Time for another round of Marital Martian combat with my lovely wife.  She wanted to take her new Veteran Assault Tripod out for a test drive, and after my own disheartening recent loss with the tripod, "show me how it's done."

We got started late in the evening, after work, and so we decided to keep the forces limited. I told her to pick the forces she wanted, and I'd choose a bit less in points from the American forces and try to defend a town from attack. Of course, a couple of tripods isn't enough for her, so the game went later than we intended.

The scenario is simple: The humans deploy on half of the table and are charged with defending the town. The Martians deploy on the 3 edges of their half of the table, but not in the center. If the Martians have a unit within 6" of the little pile of ruins at the center of the below photograph at the end of turn 5, they win. If the humans break them, they win, if the Martians don't break, but don't hold the objective, it's a draw.

I lost the deployment roll-off and deployed heavily into cover, and used a strategy of defense in depth. My main base was going to be the big red building, but I held some forward positions I wanted to harass the approaching Martians from.

The front line. I stationed rough riders far forward in cover, on both sides of the board, hoping to tie up some tripods out of line of sight and out of range of the objective. This side had some tanks upport as well.

I held back with the big guns this game, going more infantry heavy, but I did position some field guns in the ruined church on the back of the board, and an AT Gun a little more forward.

Also decided to field a mine layer to guard the natural approaches to the objective.

On the right flank, my best forward cover was a forest where the other unit of rough riders and some infantry were placed.
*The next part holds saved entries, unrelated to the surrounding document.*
First-principles data

1. FeCo₂AlC [P2/m, #10], molybdenum substituting for iron, 1-in-6 replacement: hybrid DFT (HSE06) (remark: doubtful) substitution energy 0.1 eV
2. Cu₃AsSe₄ [I-42m, #121], sodium substituting for copper (site 2 of 2), 1-in-15 replacement: DFT (PBEsol) substitution energy -0.7 eV
3. LuAuIn [P31m, #157], cadmium substituting for gold (next to 3 In and 6 Lu), 1-in-9 replacement: hybrid DFT (HSE06) (remark: doubtful: it includes the strain energy of another functional's geometry) substitution energy 1.3 eV
4. PdSnSe3, Bi substituting for Se (next to 3 Pd) in a sheet, 1 in 12: hybrid DFT (HSE06) (remark: doubtful: it includes the strain energy of another functional's geometry) substitution energy 0.0 eV
5. MgZr₃N [Pmmm, #47], oxygen substituting for nitrogen, 1-in-6 replacement: DFT (r2SCAN) substitution energy -1.6 eV
6. In₆AlP₆As [R3m, #160], tin substituting for indium (site 1 of 6), 1-in-18 replacement: PET-MAD-S 1.6+D3(BJ) (machine-learned potential) substitution energy 0.8 eV
7. β-B₃Si, palladium substituting for boron (site 2 of 4), 1-in-24 replacement: r2SCAN+rVV10 substitution energy 4.2 eV
8. Ruddlesden–Popper Sr₃Ti₂O₇, sodium substituting for strontium (12-fold site), 1-in-6 replacement: hybrid DFT (HSE06) (remark: doubtful: it includes the strain energy of another functional's geometry) substitution energy 5.5 eV
9. In₅Ga₃P₅Sb₃ [P1, #1], cadmium substituting for gallium (site 2 of 3), 1-in-6 replacement: hybrid DFT (HSE06) (remark: doubtful: it includes the strain energy of another functional's geometry) substitution energy 1.2 eV
10. LaRu₂Ga₂B [P4/mmm, #123], cadmium substituting for gallium, 1-in-8 replacement: DFT (PBEsol) substitution energy 1.3 eV
11. PbSn2ZnS4 [P1], Al substituting for Zn, 1 in 4: rev-vdW-DF2 (remark: doubtful: it includes the strain energy of another functional's geometry) substitution energy -0.4 eV
12. TiAl2 [I41/amd], Nb substituting for Al (next to 8 Al and 4 Ti), 1 in 16: BEEF-vdW (remark: doubtful: it includes the strain energy of another functional's geometry) substitution energy 0.7 eV
13. InBiO₄ [Cmmm, #65], nitrogen substituting for oxygen (next to 2 Bi and 1 In), 1-in-16 replacement: hybrid DFT (HSE06) (remark: doubtful: the cell isn't fully relaxed) substitution energy 4.3 eV
14. Zr₄PtCu [P4/mmm, #123], cobalt substituting for platinum, 1-in-4 replacement: PET-OMat-S (machine-learned potential) substitution energy 1.5 eV
15. La₃MnAlS₇ [P6₃, #173], lutetium substituting for lanthanum, 1-in-6 replacement: DFT (r2SCAN) (remark: not the ground state) substitution energy 1.0 eV
16. TaV₂Si₆ [C222, #21], hafnium substituting for tantalum, 1-in-4 replacement: hybrid DFT (HSE06) substitution energy 0.4 eV
17. SrAg₂SiTe₄ [I222, #23], gallium substituting for silicon, 1-in-4 replacement: DFT (r2SCAN) substitution energy -0.8 eV
18. scheelite-type YVO₄, lithium substituting for vanadium, 1-in-8 replacement: r2SCAN+rVV10 substitution energy 10.6 eV
19. 1T-TiSe₂, scandium substituting for titanium, 1-in-9 replacement: hybrid DFT (HSE06) (remark: doubtful: it includes the strain energy of another functional's geometry) substitution energy -0.6 eV
20. HfZr2PtAu2Al3 [Amm2], Cu substituting for Au, 1 in 8: DFT (PBEsol) substitution energy 0.8 eV
21. Ca₂VIr₃ [P6₃/mmc, #194], titanium substituting for vanadium, 1-in-6 replacement: r2SCAN+SOC substitution energy -0.7 eV
22. Cu3Au-type VIr₃, gold substituting for vanadium, 1-in-8 replacement: hybrid DFT (HSE06) substitution energy 4.0 eV
23. hP12-WB₂, manganese substituting for tungsten, 1-in-16 replacement: DFT (PBEsol) substitution energy 0.3 eV
24. Ag₂Zn₂Sn [P4/mbm, #127], lithium substituting for zinc, 1-in-12 replacement: DFT (PBEsol) substitution energy -0.6 eV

Formula, Symmetry, System, Theory, Remark, Result
FeCo₂Ni, R3m, "(11-20) slab, 3.7 Å thin film", HSE06, -, calculated energy band gap 0.00 eV
Ba₂GaAl₄Si₃, P-4m2, "neutral Ga on the Si site (4-fold site), 40-atom supercell", HSE06, doubtful, D(E) averaged from about 0.4 eV below to about 0.4 eV above E_F 0.262 states/eV per atom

I hadn't planned to hold this ground long, just distract the Martians from their objective.

The Martians deployed, with the Slaver deploying on the left edge with its drones.  A strong move by the wife. The veteran assault tripod was in the vanguard, at the center of the road, leading a unit of sniper drones attached to it. Ugh.

At the last moment, my wife decided that her extra green gas tripod wasn't necessary, and removed it. I told her she could keep it, but in the interests of speeding up the game and "fairness", she took it off the table. I kind of wish she hadn't, as it nearly evened out our forces, and I had some advantages as the defender.

The mass of drones was positioned to very quickly assault the forward positions on the left. Also, since rough riders can't pass through those drones, suddenly the rough riders hiding in the building were very out of position, as reaching the slaver was impossible and there were no other targets nearby.

The two grenadiers moved immediately into cover where they remained for the rest of the game. Shooting at them was pointless but they were too far off to hold the objective anyway.

The Martians won initiative and struck out at the Rough Riders first, lobbing black dust from shock drones and firing heat rays from the lesser drones, all to very little effect.

The veteran marches forward, the snipers spreading out behind it.

The scouts begin targeting for the grenadiers, who start dropping dust on the rough riders, killing one.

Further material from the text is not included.